The objective behind eUparjan system is to use IT to facilitate the farmers of the state to get remunerative prices for their produce, by creating a system reaching out to the remotest rural areas during the two harvesting seasons, offering a minimum support price (MSP). The food grains thus procured are used to stock the public distribution system (PDS) which supplies food grains at subsidised prices to 15 million poor families on a monthly basis through a network of 22,000 fair price outlets.
eUparjan computerization resulted in controlling diversion and leakage in procurement operations. It brings transparency to Government operations, reduces time and cost of procurement substantially, and virtually eliminates corruption. The key elements of the solution were:
Re-engineering the entire process of procurement by looking at the old system, and re-designing it to achieve the desired results in a more efficient, corruption-free manner, with complete transparency and digital inclusion of the masses.
Software application developed through close consultation with all stakeholders, and constant iterations and improvements.
Registration of 1.5 million farmers, showing landholding, sown area, bank account and mobile numbers to have a unique and integrated database. (Farmers who did not possess a mobile in the family gave numbers of neighbors or friends or village headman; however, two-thirds of farmers did have a mobile phone in the family).
Some 5,000 data entry operators, runners and cooperative society managers were given Hands-on Training, organized at State and District level for all stakeholders for capacity building. A training-of-trainers strategy was adopted to complete this massive training exercise within two months. This itself has resulted in a huge injection of ‘digital awareness’ in the rural areas and indirectly positively impacted the functioning of cooperative societies in their other activities as well.

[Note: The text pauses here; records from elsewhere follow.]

crystal  theory  oxygen surface coverage [ML]
O/Pt(1 ML)/Ru(0001) (10 L O2 dosed at 450 K)  kinetic Monte Carlo on the mean of r²SCAN and BEEF-vdW  0.00
O_ads on W(110) (O2 dose 4.6 L, dosing temperature 300 K)  kinetic Monte Carlo on BEEF-vdW (VASP, hop ceiling: 0.2, runs: 64)  0.63
O/Pt(1 ML)/Ir(111) (3 L O2 dosed at 350 K)  kinetic Monte Carlo on r²SCAN (VASP)  0.00
O_ads on Nb(110) (O2 dose 1000 L, dosing temperature 250 K)  kinetic Monte Carlo on r²SCAN (VASP)  1
oxygen adsorbed on +2%-strained Ru(0001) after dosing 300 L O2 at 600 K  kinetic Monte Carlo on the mean of r²SCAN and BEEF-vdW  0.80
Computed values

Q: What does r2SCAN+rVV10 give for tetragonal cuprous aluminum tetrabromide (No. 112)?
A: The gap slope with pressure is 98.6 meV/GPa, the computed gap slope with log volume is -1.72 eV, the computed least direct gap slope with log volume is -1.85 eV and the hydrostatic bulk modulus is 17.4 GPa.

First-principles data

r2SCAN+rVV10 predicts that Cu3Mg2SbO6 (C2/m) has a bulk modulus of 134 GPa. LDA predicts that the (120) surface of Ac2Pd6Si (Pmmn) has a surface energy of 1.41 J/m2. r²SCAN gives SrSc3Os2Ge (P4/nmm) a net moment of 0.00 μB/atom. HSE06 gives BaGeSi5N8 (Pmn21) an energy of formation of -1.09 eV/atom.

SMS (mobile text message) alert mechanism for farmers to have a systematic procedure for the sale of their produce. Farmers were asked to give a choice of date during the two month harvest period, and the software chooses the date closest to the choice, depending upon the handling capacity of the procurement centre. The farmer is sms-ed the date at the season start, and reminded four days before the actual date. Waiting time at procurement centres was reduced from a period of several days to just a few hours.
Payments transferred to farmers’ bank accounts directly by bank transfer instead of manual cheque payments to farmers which reduced the delay, loss, malpractices involved in the payment process.
24X7 Call Centre established at State HQ to deal with inquiries/complaints from farmers.
Near real-time MIS reports covering quantity purchased from each farmer, tracking availability of packaging material, quantity transported from each centre, warehousing, payment to farmers, and re-deployment of personnel etc, thus enhancing decision making and planning at the District and State level, plugging loopholes, and weeding out malpractices and corruption.
Digital trail created for monitoring and evaluation, and massive digital inclusion achieved by involving farmers showing them what IT can do for them.